In every action or proceeding, civil or criminal, for libel or slander, the defendant may, with his or her plea of not guilty or his answer, file a written notice that he or she will prove the truth of the publication charged as libelous, or of the words charged as slanderous, and in such case may, upon the trial, give the truth in evidence, without any special plea of justification or affirmative defense in his or her answer; and the truth, unless published or uttered from malicious motives, shall be sufficient defense to the person charged.
(C.P.A. 1905, § 286; G.L. 1909, ch. 288, § 2; G.L. 1923, ch. 338, § 2; G.L. 1938, ch. 520, § 2; G.L. 1956, § 9-6-9; P.L. 1965, ch. 55, § 16.)
Terms Used In Rhode Island General Laws 9-6-9. Truth as defense to libel or slander
- answer: The formal written statement by a defendant responding to a civil complaint and setting forth the grounds for defense.
- defendant: In a civil suit, the person complained against; in a criminal case, the person accused of the crime.
- evidence: Information presented in testimony or in documents that is used to persuade the fact finder (judge or jury) to decide the case for one side or the other.

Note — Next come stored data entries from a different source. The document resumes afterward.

Relaxed structures: Pd3Se2

Films of Pd3Se2 with (100) faces were cut to different thicknesses. Each has the bulk's composition, and bare surfaces. The in-plane lattice was held at the bulk's, and all atoms relaxed.

Pd3Se2 (Cmcm), relaxed in PBEsol (our DFT code):
{"group": "Cmcm", "cell": {"a": 3.568, "b": 12.089, "c": 7.735}, "sites": [["Pd", "4c", 0, 0.4649, 0.75], ["Pd", "8f", 0, 0.3353, 0.0664], ["Se", "4a", 0, 0, 0], ["Se", "4c", 0, 0.2603, 0.75]]}

The (100) surface of Pd3Se2 (Cmcm), 3.6 Å film, relaxed in r2SCAN (our DFT code):
20
Lattice="7.8082 0 0 0 12.2747 0 0 0 14.7838" pbc="T T F"
Se 0 6.137 5.211
Se 3.904 6.137 5.211
Pd 5.856 5.68 6.483
Pd 1.952 6.595 6.483
Pd 0.397 4.227 6.717
Pd 3.507 4.227 6.717
Pd 4.302 8.048 6.717
Pd 7.411 8.048 6.717
Se 1.952 2.394 6.904
Se 5.856 9.88 6.904
Se 5.856 3.743 7.88
Se 1.952 8.532 7.88
Pd 4.302 1.91 8.067
Pd 7.411 1.91 8.067
Pd 0.397 10.365 8.067
Pd 3.507 10.365 8.067
Pd 1.952 0.457 8.301
Pd 5.856 11.817 8.301
Se 0 0 9.573
Se 3.904 0 9.573

The (100) surface of Pd3Se2 (Cmcm), 3.6 Å film, relaxed in PBEsol (our DFT code):
20
Lattice="7.7352 0 0 0 12.0896 0 0 0 14.7838" pbc="T T F"
Se 0 6.045 5.198
Se 3.868 6.045 5.198
Pd 5.801 5.611 6.487
Pd 1.934 6.478 6.487
Pd 0.385 4.163 6.721
Pd 3.482 4.163 6.721
Pd 4.253 7.927 6.721
Pd 7.35 7.927 6.721
Se 1.934 2.345 6.878
Se 5.801 9.744 6.878
Se 5.801 3.7 7.906
Se 1.934 8.39 7.906
Pd 4.253 1.882 8.063
Pd 7.35 1.882 8.063
Pd 0.385 10.207 8.063
Pd 3.482 10.207 8.063
Pd 1.934 0.434 8.297
Pd 5.801 11.656 8.297
Se 0 0 9.586
Se 3.868 0 9.586

The (100) surface of Pd3Se2 (Cmcm), 3.6 Å film, relaxed in vdW-DF-C09 (SIESTA):
20
Lattice="7.804 0 0 0 12.1765 0 0 0 14.7838" pbc="T T F"
Se 0 6.088 5.154
Se 3.902 6.088 5.154
Pd 5.853 5.746 6.567
Pd 1.951 6.431 6.567
Se 1.951 2.341 6.784
Pd 0.344 4.207 6.756
Pd 3.558 4.207 6.756
Pd 4.246 7.969 6.756
Pd 7.46 7.969 6.756
Se 5.853 9.835 6.784
Pd 4.246 1.881 8.028
Pd 7.46 1.881 8.028
Se 5.853 3.747 8
Se 1.951 8.43 8
Pd 0.344 10.296 8.028
Pd 3.558 10.296 8.028
Pd 1.951 0.342 8.216
Pd 5.853 11.834 8.216
Se 0 0 9.63
Se 3.902 0 9.63

The (100) surface of Pd3Se2 (Cmcm), 5.4 Å film, relaxed in r2SCAN (our DFT code):
30
Lattice="7.8082 0 0 0 12.2747 0 0 0 16.5676" pbc="T T F"
Se 1.952 2.91 6.404
Se 5.856 9.365 6.404
Pd 1.952 0.432 6.696
Pd 4.359 1.926 6.723
Pd 7.354 1.926 6.723
Se 0 6.137 6.716
Se 3.904 6.137 6.716
Pd 0.454 10.349 6.723
Pd 3.45 10.349 6.723
Pd 5.856 11.843 6.696
Se 0 0 8.284
Se 3.904 0 8.284
Se 5.856 3.129 8.284
Pd 0.569 4.154 8.284
Pd 3.335 4.154 8.284
Pd 5.856 5.72 8.284
Pd 1.952 6.555 8.284
Pd 4.473 8.121 8.284
Pd 7.239 8.121 8.284
Se 1.952 9.146 8.284
Pd 4.359 1.926 9.844
Pd 7.354 1.926 9.844
Pd 0.454 10.349 9.844
Pd 3.45 10.349 9.844
Pd 1.952 0.432 9.872
Se 0 6.137 9.852
Se 3.904 6.137 9.852
Pd 5.856 11.843 9.872
Se 1.952 2.91 10.164
Se 5.856 9.365 10.164

The (100) surface of Pd3Se2 (Cmcm), 5.4 Å film, relaxed in PBEsol (our DFT code):
30
Lattice="7.7352 0 0 0 12.0896 0 0 0 16.5676" pbc="T T F"
Se 1.934 2.876 6.415
Se 5.801 9.214 6.415
Pd 1.934 0.418 6.7
Pd 4.309 1.906 6.729
Pd 7.293 1.906 6.729
Se 0 6.045 6.724
Se 3.868 6.045 6.724
Pd 0.442 10.184 6.729
Pd 3.426 10.184 6.729
Pd 5.801 11.672 6.7
Se 0 0 8.284
Se 3.868 0 8.284
Se 5.801 3.079 8.284
Pd 0.552 4.08 8.284
Pd 3.315 4.08 8.284
Pd 5.801 5.626 8.284
Pd 1.934 6.464 8.284
Pd 4.42 8.01 8.284
Pd 7.183 8.01 8.284
Se 1.934 9.01 8.284
Pd 4.309 1.906 9.839
Pd 7.293 1.906 9.839
Se 0 6.045 9.844
Se 3.868 6.045 9.844
Pd 0.442 10.184 9.839
Pd 3.426 10.184 9.839
Pd 1.934 0.418 9.868
Pd 5.801 11.672 9.868
Se 1.934 2.876 10.153
Se 5.801 9.214 10.153

The (100) surface of Pd3Se2 (Cmcm), 5.4 Å film, relaxed in vdW-DF-C09 (SIESTA):
30
Lattice="7.804 0 0 0 12.1765 0 0 0 16.5676" pbc="T T F"
Se 1.951 2.923 6.36
Se 5.853 9.253 6.36
Pd 1.951 0.416 6.648
Pd 5.853 11.76 6.648
Pd 4.361 1.904 6.676
Pd 7.345 1.904 6.676
Se 0 6.088 6.669
Se 3.902 6.088 6.669
Pd 0.459 10.273 6.676
Pd 3.443 10.273 6.676
Se 0 0 8.284
Se 3.902 0 8.284
Se 5.853 3.117 8.284
Pd 0.569 4.095 8.284
Pd 3.333 4.095 8.284
Pd 5.853 5.713 8.284
Pd 1.951 6.464 8.284
Pd 4.471 8.082 8.284
Pd 7.235 8.082 8.284
Se 1.951 9.059 8.284
Pd 1.951 0.416 9.919
Pd 4.361 1.904 9.892
Pd 7.345 1.904 9.892
Se 0 6.088 9.899
Se 3.902 6.088 9.899
Pd 0.459 10.273 9.892
Pd 3.443 10.273 9.892
Pd 5.853 11.76 9.919
Se 1.951 2.923 10.208
Se 5.853 9.253 10.208

The (100) surface of Pd3Se2 (Cmcm), 7.1 Å film, relaxed in r2SCAN (our DFT code):
40
Lattice="7.8082 0 0 0 12.2747 0 0 0 18.3515" pbc="T T F"
Se 1.952 2.774 6.278
Se 5.856 9.501 6.278
Se 0 6.137 6.368
Se 3.904 6.137 6.368
Pd 4.291 1.859 6.915
Pd 7.422 1.859 6.915
Pd 0.387 10.415 6.915
Pd 3.517 10.415 6.915
Pd 1.952 0.463 7.138
Pd 5.856 11.811 7.138
Pd 5.856 5.398 7.663
Pd 1.952 6.877 7.663
Pd 0.578 4.286 7.994
Pd 3.326 4.286 7.994
Pd 4.482 7.989 7.994
Pd 7.23 7.989 7.994
Se 5.856 3.051 8.373
Se 1.952 9.224 8.373
Se 0 0 8.559
Se 3.904 0 8.559
Se 0 6.137 9.792
Se 3.904 6.137 9.792
Se 1.952 3.086 9.979
Se 5.856 9.188 9.979
Pd 4.482 1.852 10.357
Pd 7.23 1.852 10.357
Pd 0.578 10.423 10.357
Pd 3.326 10.423 10.357
Pd 1.952 0.739 10.688
Pd 5.856 11.535 10.688
Pd 5.856 5.674 11.214
Pd 1.952 6.601 11.214
Pd 0.387 4.278 11.436
Pd 3.517 4.278 11.436
Pd 4.291 7.997 11.436
Pd 7.422 7.997 11.436
Se 0 0 11.983
Se 3.904 0 11.983
Se 5.856 3.363 12.074
Se 1.952 8.911 12.074

The (100) surface of Pd3Se2 (Cmcm), 7.1 Å film, relaxed in PBEsol (our DFT code):
40
Lattice="7.7352 0 0 0 12.0896 0 0 0 18.3515" pbc="T T F"
Se 1.934 2.729 6.293
Se 5.801 9.361 6.293
Se 0 6.045 6.392
Se 3.868 6.045 6.392
Pd 4.271 1.806 6.911
Pd 7.332 1.806 6.911
Pd 0.403 10.284 6.911
Pd 3.464 10.284 6.911
Pd 1.934 0.465 7.185
Pd 5.801 11.625 7.185
Pd 5.801 5.352 7.754
Pd 1.934 6.738 7.754
Pd 0.562 4.182 7.98
Pd 3.306 4.182 7.98
Pd 4.43 7.908 7.98
Pd 7.173 7.908 7.98
Se 5.801 2.989 8.39
Se 1.934 9.101 8.39
Se 0 0 8.626
Se 3.868 0 8.626
Se 0 6.045 9.725
Se 3.868 6.045 9.725
Se 1.934 3.056 9.961
Se 5.801 9.033 9.961
Pd 4.43 1.863 10.371
Pd 7.173 1.863 10.371
Pd 0.562 10.227 10.371
Pd 3.306 10.227 10.371
Pd 1.934 0.693 10.598
Pd 5.801 11.397 10.598
Pd 5.801 5.58 11.166
Pd 1.934 6.51 11.166
Pd 0.403 4.239 11.44
Pd 3.464 4.239 11.44
Pd 4.271 7.851 11.44
Pd 7.332 7.851 11.44
Se 0 0 11.959
Se 3.868 0 11.959
Se 5.801 3.316 12.058
Se 1.934 8.773 12.058

The (100) surface of Pd3Se2 (Cmcm), 7.1 Å film, relaxed in vdW-DF-C09 (SIESTA):
40
Lattice="7.804 0 0 0 12.1765 0 0 0 18.3515" pbc="T T F"
Se 1.951 2.727 6.175
Se 0 6.088 6.24
Se 3.902 6.088 6.24
Se 5.853 9.449 6.175
Pd 4.333 1.788 6.914
Pd 7.373 1.788 6.914
Pd 0.431 10.388 6.914
Pd 3.471 10.388 6.914
Pd 1.951 0.478 7.204
Pd 5.853 11.698 7.204
Pd 5.853 5.425 7.717
Pd 1.951 6.751 7.717
Pd 0.573 4.198 7.882
Pd 3.329 4.198 7.882
Pd 4.475 7.979 7.882
Pd 7.231 7.979 7.882
Se 5.853 3.021 8.46
Se 1.951 9.156 8.46
Se 0 0 8.732
Se 3.902 0 8.732
Se 0 6.088 9.619
Se 3.902 6.088 9.619
Se 1.951 3.067 9.891
Se 5.853 9.109 9.891
Pd 4.475 1.891 10.47
Pd 7.231 1.891 10.47
Pd 0.573 10.286 10.47
Pd 3.329 10.286 10.47
Pd 1.951 0.663 10.635
Pd 5.853 11.513 10.635
Pd 5.853 5.61 11.147
Pd 1.951 6.566 11.147
Pd 0.431 4.3 11.438
Pd 3.471 4.3 11.438
Pd 4.333 7.876 11.438
Pd 7.373 7.876 11.438
Se 0 0 12.112
Se 3.902 0 12.112
Se 5.853 3.361 12.177
Se 1.951 8.816 12.177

- person: extends to and includes co-partnerships and bodies corporate and politic. See Rhode Island General Laws 43-3-6
- plea: In a criminal case, the defendant's statement pleading "guilty" or "not guilty" in answer to the charges, a declaration made in open court.
- trial: A hearing that takes place when the defendant pleads "not guilty" and witnesses are required to come to court to give evidence.